▶ **ABOUT THIS EXERCISE**
Set down exactly the lines in the records below that run from the line with "ordered Hg₀.₆Cd₀.₄S in" to the line with "2.88 J/m² |", inclusive, and nothing more.

▶ **DATA SHOWN**

○ ○ ○ ○

InGa₃P₃Sb in P3m1 by BEEF-vdW -> Hill shear modulus 34.43 GPa, VRH-averaged elastic modulus E 86.29 GPa, second-order elastic constant C11 105.8 GPa, second-order elastic constant C12 40.45 GPa, second-order elastic constant C13 25.06 GPa, second-order elastic constant C33 131.8 GPa
PdIn in Pnma by PBEsol -> atomic volume 17.8 Å^3/atom
KHfTe₂ in R3m by r²SCAN -> second-order elastic constant C13 25.30 GPa, second-order elastic constant C33 66.67 GPa, second-order elastic constant C44 23.17 GPa, Voigt-Reuss-Hill Poisson ratio ν_VRH 0.260, polycrystalline longitudinal sound velocity 3.267 km/s, transverse wave speed cT in a polycrystalline solid 1.860 km/s
NaAlSnPbO₆ in R3 by PBEsol -> atomic volume 11.9 Å^3/atom
RbLuS₂ in P6₃/mmc by HSE06 -> atomic volume 26.5 Å^3/atom [measured: RbLuS2 (R-3m): volume 26.25 Å³/atom (293 K, diffraction)]
RuSi₂ in Fm3̄m by PBEsol+SOC -> near-Fermi-level density of states (DOS, window half-width ≈ 0.2 eV) 0.732 states/eV per atom, average electron speed at the Fermi level 5.679 10⁵ m/s
Re₃Fe₃Ga₂ in Pmmm by MACE-MPA-0 (machine-learned potential) (remark: without LO-TO splitting) -> highest Γ-point phonon frequency 222 1/cm
BeCd6S7 in R3 by PBEsol -> me* 0.15 m₀
CuGeF6 in R-3 by PBEsol -> spin polarization near the Fermi level -99.20 %, largest on-site spin moment 0.773 μB
SnSi₂ in I4/mmm by PBEsol -> atomic volume 18.9 Å^3/atom
LaSeO in Cmce by PBEsol -> onset of the high-absorption region (α ≥ 10/μm) 1.790 eV, reflectivity at 589 nm 30.55 %, n at 589 nm 3.282, optical extinction coefficient at a wavelength of 589 nm 0.752, n at 193 nm 2.463, optical extinction coefficient at a wavelength of 193 nm 1.587
C₂₀H₂₀S₂ in P1̄, pressurized to 2 GPa by PET-MAD-S 1.6+D3(BJ) (machine-learned potential) -> atomic volume 8.3 Å^3/atom [measured: C20H20S2 (P-1) at ambient pressure: volume 10.03 Å³/atom (300 K, diffraction)]
Mo₆IrRh in Pm3̄ by HISS+SOC -> atomic volume 14.9 Å^3/atom
Pt3ZrTeSe7 in P3m1, +3% uniaxial strain along [11-20] by r²SCAN+D3(BJ) -> lattice parameter a 3.785 angstrom, unit cell dimension c 21.68 angstrom, volumetric mass density 8.230 g/cm^3, ⟨dNN⟩ 2.572 angstrom, minimum distance from Se to its nearest neighbors 2.513 angstrom, longest Se–neighbour distance in the first coordination sphere 2.711 angstrom
InAlPSb in P3m1 by r²SCAN -> computed band-gap energy 0.43 eV
ordered Hg₀.₆Cd₀.₄S in R3m by rev-vdW-DF2 -> atomic volume 24.0 Å^3/atom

First-principles data

| Formula | Space group | Case | Theory | Remark | Result |
|---|---|---|---|---|---|
| elementary step CHCC* + * → CH* + C2* on Ru(0001) | - | - | harmonic transition-state theory on optB88-vdW//rev-vdW-DF2 | the same calculation in rev-vdW-DF2 missed its lab check on barriers | 200 °C forward rate constant, log10(k/s⁻¹) 2.3; 300 °C forward rate constant, log10(k/s⁻¹) 4.1; 400 °C forward rate constant, log10(k/s⁻¹) 5.4; log10 of the backward rate constant in site⁻¹ s⁻¹ at 300 °C and unit coverages 2.2 |
| amorphous InGaZnO_x (In/Ga/Zn molar ratio 4/1/1) | - | O atom (bonded to 2 In and 2 Ga; 3.07 Å from the defect) at interstitial H (charge +1; as a hydroxyl; nearest metals In at 2.5 Å, In at 2.6 Å, In at 2.8 Å, Ga at 3.1 Å and In at 3.1 Å) | DFT (r2SCAN) | such values missed their lab check; a learned potential made the glass | nuclear quadrupole coupling constant C_Q of ¹⁷O 3.74 MHz; quadrupole asymmetry parameter η 0.62 |
| Mo₃Al | Pm3̄n | suspended (111)-oriented film, 0.46 nm in thickness,, 7 atomic planes thick, aluminum outermost on each side | DFT (r2SCAN) | not checked against measurements | formation energy per atom relative to the bulk compound at 0 K (chemical potential of excess atoms taken from aluminum metal) 1.174 eV/atom; surface energy per nominal area at 0 K (excess atoms referenced to Al metal) 2.88 J/m² |
| niobium at the Σ11 (113)[11̄0] symmetric tilt boundary of body-centered cubic Mo | - | ground-state solute position, one solute per 0.99 nm² of boundary | DFT (r2SCAN) | - | closest Nb-Mo separation at the solute atom 2.70 Å; Q_Bader(Nb solute) 0.90 e; Voronoi atomic volume of segregated Nb 20.2 Å3 |
| alpha-quartz SiO₂ | - | Cu replacing Si, ground-state configuration in each charge state | DD-r²SCAN | the supercell may bias an open shell's anisotropy; not checked against measurements | lowest eigenvalue of the elastic dipole tensor in charge state -1, with the Fermi level at the VBM (positive for lattice expansion) 0.1 eV; elastic dipole tensor, middle principal component, q = -1, EF at VBM, positive if the defect expands the lattice 0.8 eV; P1 in the -1 charge state for EF = Ev (elastic dipole principal values ordered P1 ≥ P2 ≥ P3, positive for dilatation of the crystal) 4.3 eV |
| CCCCC/RhAl(110) with mixed Al/Rh termination | - | - | optB88-vdW//rev-vdW-DF2 | the same calculation in rev-vdW-DF2 missed its lab check | reaction energy of formation from gaseous CH₄ and gaseous H₂ 9.83 eV |
| amorphous MoO₃ with 4.1 × 10¹⁴ OH/cm² (model of Mo native oxide) | - | reaction OH* + Hacac → acac* + H2O (Hacac = acetylacetone (enol)), cell footprint 1.46 nm² | rev-vdW-DF2//r²SCAN+rVV10 | not checked against measurements; one patch of a glass that a learned potential made | reaction energy to the adsorbed products, relative to the separated reactants -0.44 eV; net reaction energy with reactants and products at infinite separation 0.79 eV; overall energy change from isolated reactants to isolated products (with annealing of the surface) -0.12 eV; energy cost of desorbing the volatile by-product 1.23 eV |
| SiMe3(NMe2) adsorbed on hydroxylated monoclinic HfO2(-111), with 2.3 terminal OH and 2.3 bridging OH per nm² | - | 0.76 intact molecules per nm² | r²SCAN+rVV10 | not checked against measurements | energy of adsorption, negative when adsorption is favorable -1.25 eV |
| GaSb | F4̄3m | C substituting for Ga at the (110) antiphase boundary, charge state +1 | r²SCAN (VASP) | - | Bader charge of C at the site nearest the fault plane -1.1 e; d_min(C–Ga) at the site closest to the fault plane 2.112 Å; C off-site displacement (site nearest the fault plane) 0.07 Å; Bader charge on C in the bulk-like region far from the fault -1.1 e; shortest C–Sb bond length far from the fault 2.312 Å; C off-site displacement (far from the fault plane) 0.03 Å |
| 4H-SiC(0001), with one H on each top Si atom, after adsorbing 24.4 O per nm² | - | simulation cell with a 0.98 nm² cross-section parallel to the surface | r²SCAN+rVV10 | a rebuilt layer, which a real surface needn't reach; on the hexagonally stacked one of this polytype's two terraces | mean Bader atomic charge qB of added O bonded to 2 neighboring Si, one or more of them over 0.6 Å higher than the O -1.68 e; d_avg(O–Si) for introduced O bound to 2 Si (the highest of them more than 0.6 Å above that O) 1.629 Å |
| AlMe3 adsorbed on hydroxylated wurtzite ZnO(10-10), with 3.0 terminal OH, 3.0 bridging OH and 3.0 H2O per nm² | - | coverage 0.75 per nm², intact | r²SCAN+rVV10 | a bond of the surface opens | shortest Al-O bond length between adsorbate and surface 1.87 Å; maximum change in Al–C bond length upon adsorption 0.055 Å |
| non-crystalline InGaZnO₄ | - | Ga atom (neighbours O at 1.89, 1.89, 1.92 and 2.01 Å; H at 1.75 Å; nearest metal Ga at 2.95 Å; 1.75 Å from the defect) at interstitial H (charge -1; as H on metal; nearest metals Ga at 1.8 Å, In at 2.0 Å, Zn at 2.3 Å, Ga at 2.9 Å and In at 3.2 Å) | LAK ΔSCF on r²SCAN geometries | not checked against measurements; a learned potential made the glass; usually not the lowest form at this charge; includes a lasting rearrangement of the glass; without the cell's charged background, about 0.2 eV higher per unit of positive charge | ΔEB(Ga 2p) with respect to the pristine-film Ga average -0.16 eV |
| isolated neutral Si–Hf diatomic system | - | zero of energy at infinitely separated atoms, lowest electronic state obtained | scalar-relativistic MP2 | not checked against measurements | E_int at R = 0.25 Å 9487.3 eV; E_int at R = 0.3 Å 6011.9 eV; E_int at R = 0.5 Å 1439.1 eV; E_int at R = 0.6 Å 782.7 eV; E_int at R = 0.7 Å 458.5 eV; E_int at R = 0.8 Å 287.0 eV |
| non-crystalline Si₃N₄ with 4.3 surface NH₂ and 4.3 surface NH per square nanometer | - | reaction N-H* + Ru(EtCp)2 → N-Ru(EtCp)* + EtCpH (Ru(EtCp)2 = bis(ethylcyclopentadienyl)ruthenium) at a full inhibitor layer of CF3COOH (bound by CF3COOH + NH2* → C2O2F3* + NH3; 3.4 per nm²), less one molecule per cell,, 1.16 nm² supercell, gas pressure 10 Pa | transition-state theory on rev-vdW-DF2//r²SCAN+rVV10 | not checked against measurements; its edge-sharing tetrahedra may be unusually reactive; one patch of a glass that a learned potential made; the slab has a lower form; with estimated vibrations | Arrhenius activation energy Ea with the adsorbed state as initial state, T = 250 °C 2.82 eV; log10 k_fwd (k_fwd in s⁻¹, adsorbed reactant) at 250 °C -14.2; log10 of the reverse rate constant in s⁻¹ at 250 °C 7.8; Arrhenius activation energy for desorption of the gaseous product at 250 °C 0.80 eV; log10(k_des/s⁻¹) of the gaseous product at 250 °C 10.7; log10 of the fraction of impinging molecules that react at 250 °C -26.4 |
| wurtzite AlN | P63mc | Ir on Al's site | DD-RSH-CAM | - | nearest-neighbour Ir–N distance, charge state -4 2.10 Å; Ir displacement from the ideal lattice site, charge state -4 0.61 Å |
| interstitial oxygen in amorphous indium gallium zinc oxide (In:Ga:Zn = 10:1:1) | - | site whose relaxed q = 0 state is a peroxy group, bonds in Å: first O to Zn 2.00 and In 2.14, second O to In 2.17 and 2.41 | HSE06 (relaxed in HSE06) | a learned potential made the glass; not checked against measurements, and a related check on crystals missed; one site in one model | trap level Et − Ev (0/2-) 1.49 eV |
| hydroxyl-covered α-Al₂O₃(0001) surface bearing 15.3 bridging OH groups nm⁻² | - | reaction O-AlMe2* + O3 → O-AlMe(OOOMe)* (oxidant's insertion; following O-H* + AlMe3 → O-AlMe2* + CH4; the grafted Al is bonded to one O and one OH of the surface), cell cross-section 1.37 nm² parallel to the surface | transition-state theory on HSE06-D3(BJ)//r²SCAN+rVV10 | not checked against measurements; a barrierless path may exist; a lower path may exist; a spin crossing wasn't calculated; its electronic state is in doubt; one determinant describes ozone poorly; the surface has already gained unpaired spins | log10 k (s⁻¹) for barrier crossing from the adsorbed state, 100 °C 7.8; log10 k (s⁻¹) for barrier crossing from the adsorbed state, 200 °C 8.6; log10 k (s⁻¹) for barrier crossing from the adsorbed state, 300 °C 9.2; log10 k (s⁻¹) for barrier crossing from the adsorbed state, 400 °C 9.6 |
| TiN | Fm-3m | under a constant hydrostatic pressure of 4 GPa, in tension along [111], other stresses relaxed, stress and strain counted from the hydrostatic state | DFT (r2SCAN) | past the first instability in r2SCAN | d_min(Ti–N) at peak stress (neighbor pairs of the unstrained lattice) 2.39 Å; largest separation of initially neighbouring titanium and nitrogen atoms at the highest stress reached 2.39 Å |
| CCCCC* dissociation into CCCC* and C* on the Si-terminated Mo₃Si(110) surface | - | - | optB88-vdW//rev-vdW-DF2 | the same calculation in rev-vdW-DF2 missed its lab check; the barrier may be far too high, as the path may not begin at the reactant's lowest pose | activation energy (Ea) relative to the adsorbed reactant state 1.45 eV |
| HfZrO4 | Pc | C on O's site, polar orthorhombic phase, Hf and Zr in alternate (001) planes, charge +3, spin 1/2, on the O site with 2 Hf and 2 Zr at a mean 2.19 Å, about C1 symmetry, nucleus: Hf with 7 O at 2.03 to 2.25 Å, 3.2 Å from the atom with the most spin | hybrid DFT (HSE06) | the isotropic part lacks core polarization | ¹⁷⁷Hf principal hyperfine coupling constant (smallest in magnitude) 28.7 MHz; intermediate-magnitude principal value of the ¹⁷⁷Hf hyperfine tensor 29.2 MHz; ¹⁷⁷Hf HFC principal value Aii (greatest in magnitude) 34.7 MHz |
| reaction Hf(N(CH3)2)(NH)* + H* → Hf(NH)* + HN(CH3)2* on Hf/N-terminated HfN(100) | - | - | r²SCAN+rVV10//rev-vdW-DF2 | this method puts whole depositions too far uphill; the program warned about an electronic state | reaction energy at infinite separation of the adsorbed species 1.89 eV |
| O vacancy with added Cl near the interface of orthorhombic Hf0.5Zr0.5O2(100) on amorphous SiO2 | - | orthorhombic Hf₀.₅Zr₀.₅O₂ side, distance to interface 1 = 0.3 Å | DFT (r2SCAN) | one site in one model; includes a wider rearrangement of the stack; not checked against measurements | Cl binding energy at fixed charge state q = +2 (free-atom reference, positive = bound) 0.37 eV; Cl binding energy at fixed charge state q = +1 (free-atom reference, positive = bound) 3.99 eV; Cl binding energy at fixed charge state q = 0 (free-atom reference, positive = bound) 1.97 eV; Cl binding energy at fixed charge state q = -1 (free-atom reference, positive = bound) 3.06 eV; binding energy (positive if bound) relative to a free Cl atom (Fermi level at the VBM of orthorhombic Hf0.5Zr0.5O2) 0.37 eV; binding energy (positive if bound) relative to a free Cl atom (Fermi level at mid-gap of orthorhombic Hf0.5Zr0.5O2) 2.45 eV |
| wurtzite AlN co-doped with 4.17% C and 4.17% O on the anion sublattice | - | unstrained single-domain Al₄₈C₂N₄₄O₂ supercell | DFT-LDA | not checked against measurements | elastic tensor component C11 386 GPa; elastic tensor component C12 142 GPa; elastic tensor component C13 113 GPa; elastic tensor component C33 351 GPa; elastic tensor component C44 113 GPa |
| gaseous IrH(CO)3 | - | name: tricarbonylhydridoiridium | ωB97M-V without VV10//ωB97X-D3(BJ) | not checked against measurements | mean static electronic polarizability ⟨α⟩ 12.8 Å3 |
| α-GaN | - | N self-interstitial, charge +2, spin 1/2, about C1 symmetry, nucleus: Ga with 4 N at 1.91 to 1.96 Å, 4.64 Å from the atom with the most spin | r²SCAN on HSE06 geometries | - | e²qQ/h for ⁶⁹Ga -11.8 MHz; site spin magnetisation (Voronoi-cell integration) 0.003 electrons |
| gas-phase dissociation Ta(NtBu)(NH2)⁺ → Ta(NtBu)⁺ + NH2 | - | - | ωB97M-V//ωB97X-D3(BJ) | not checked against measurements; a ground state's spin is unsure; spin-contaminated | ΔE of dissociation at 0 K 4.57 eV |
| cleavage of chlorine from surface-bound AlHCl₂, with AlHCl and Cl both staying adsorbed, on RuAl(100) terminated by aluminum | - | - | rev-vdW-DF2 | this method missed its lab check | activation energy (Ea) relative to the adsorbed reactant state 0.59 eV; energy of the activated complex relative to the reactant in the gas phase -1.94 eV |
| amorphous In-Ga-Zn oxide (In:Ga:Zn = 2:1:1) | - | H atom (neighbours In at 1.78 Å (which has 4 O), Zn at 1.88 Å (4 O); nearest O at 2.52 and 2.63 Å) at an O vacancy holding one H (charge -1; as H on metal; the missing O was bonded to 3 In and 1 Zn; nearest metals In at 2.0 Å, In at 2.1 Å, Zn at 2.3 Å, In at 2.5 Å and Zn at 3.3 Å) | DFT (r2SCAN) | such values missed their lab check, which had only other elements; a learned potential made the glass; it may ionize in a larger cell; metals trap two of the electrons, and in HSE06 such forms are almost never as stable as charge +1; includes a lasting rearrangement of the glass | ²H quadrupole coupling constant C_Q 0.053 MHz; quadrupole asymmetry parameter η 0.27 |
| CoSi2 | Fm-3m | fluorite-type structure, under a constant hydrostatic tension of 2 GPa, in tension along [100], other stresses relaxed, stress and strain counted from the hydrostatic state | DFT (r2SCAN) | run without spin, though a magnetic state lies lower at the highest stress; past the first instability in r2SCAN | spacing of the Si-Si neighbours stretched most by the load at 60% strain in tension 4.265 Å; spacing of the Si-Si neighbours stretched most by the load at 62.5% strain in tension 4.332 Å; spacing of the Si-Si neighbours stretched most by the load at 65% strain in tension 4.398 Å |
| P_Mo defect 1.1 Å beneath the Si-terminated surface of tetragonal MoSi₂(112) | - | optimized geometry has P off its nominal site | RPBE on rescaled rev-vdW-DF2 geometries | the same calculation in rev-vdW-DF2 missed its lab check on pure metals | substitutional incorporation energy (P source: gaseous PH₃ minus 3/2 H₂, Mo sink: crystalline Mo) 2.44 eV; energy change on moving the impurity to this site from an equivalent site 5.0 Å below the surface -2.19 eV |
| AsH₃ adsorbed on clean Si(100)-(2×2), primitive cell, buckled dimers | - | coverage 0.85 per nm², reacted: split into AsH2 (on Si) and H (on Si), 1 As-H bond opened | ωB97M-V//r²SCAN+rVV10 | the same calculation in r2SCAN+rVV10 missed its lab check; other products may be lower | adsorption energy with surface reaction, referenced to the gas-phase molecule (exothermic negative) -2.13 eV |
| Ge(111), with one H on each top Ge atom | - | etch step (*Ge)SiH2F + H2O(g) → *GeH + SiH2F(OH)(g) (H2O breaking the last Si-Ge back bond), 1.25 nm² cell | HSE06-D3(BJ)//r²SCAN+rVV10 | its k-points omit Γ, so the gap may be too wide | theoretical energy gap Eg of the thin slab with its surface states prior to the reaction 1.82 eV; E_HOMO − E_vac of the slab before reaction -4.96 eV; pre-reaction lowest unoccupied energy level of the slab with respect to vacuum -3.14 eV; theoretical transition-state bandgap of the thin slab with surface states 1.79 eV; theoretical Eg (thin slab with surface states, after the step, any gaseous product desorbed) 1.82 eV; E_HOMO − E_vac of the slab (after the step, any gaseous product desorbed) -4.87 eV |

○ ○ ○ ○

▶ **OUTPUT BELOW**
ordered Hg₀.₆Cd₀.₄S in R3m by rev-vdW-DF2 -> atomic volume 24.0 Å^3/atom

First-principles data

| Formula | Space group | Case | Theory | Remark | Result |
|---|---|---|---|---|---|
| elementary step CHCC* + * → CH* + C2* on Ru(0001) | - | - | harmonic transition-state theory on optB88-vdW//rev-vdW-DF2 | the same calculation in rev-vdW-DF2 missed its lab check on barriers | 200 °C forward rate constant, log10(k/s⁻¹) 2.3; 300 °C forward rate constant, log10(k/s⁻¹) 4.1; 400 °C forward rate constant, log10(k/s⁻¹) 5.4; log10 of the backward rate constant in site⁻¹ s⁻¹ at 300 °C and unit coverages 2.2 |
| amorphous InGaZnO_x (In/Ga/Zn molar ratio 4/1/1) | - | O atom (bonded to 2 In and 2 Ga; 3.07 Å from the defect) at interstitial H (charge +1; as a hydroxyl; nearest metals In at 2.5 Å, In at 2.6 Å, In at 2.8 Å, Ga at 3.1 Å and In at 3.1 Å) | DFT (r2SCAN) | such values missed their lab check; a learned potential made the glass | nuclear quadrupole coupling constant C_Q of ¹⁷O 3.74 MHz; quadrupole asymmetry parameter η 0.62 |
| Mo₃Al | Pm3̄n | suspended (111)-oriented film, 0.46 nm in thickness,, 7 atomic planes thick, aluminum outermost on each side | DFT (r2SCAN) | not checked against measurements | formation energy per atom relative to the bulk compound at 0 K (chemical potential of excess atoms taken from aluminum metal) 1.174 eV/atom; surface energy per nominal area at 0 K (excess atoms referenced to Al metal) 2.88 J/m² |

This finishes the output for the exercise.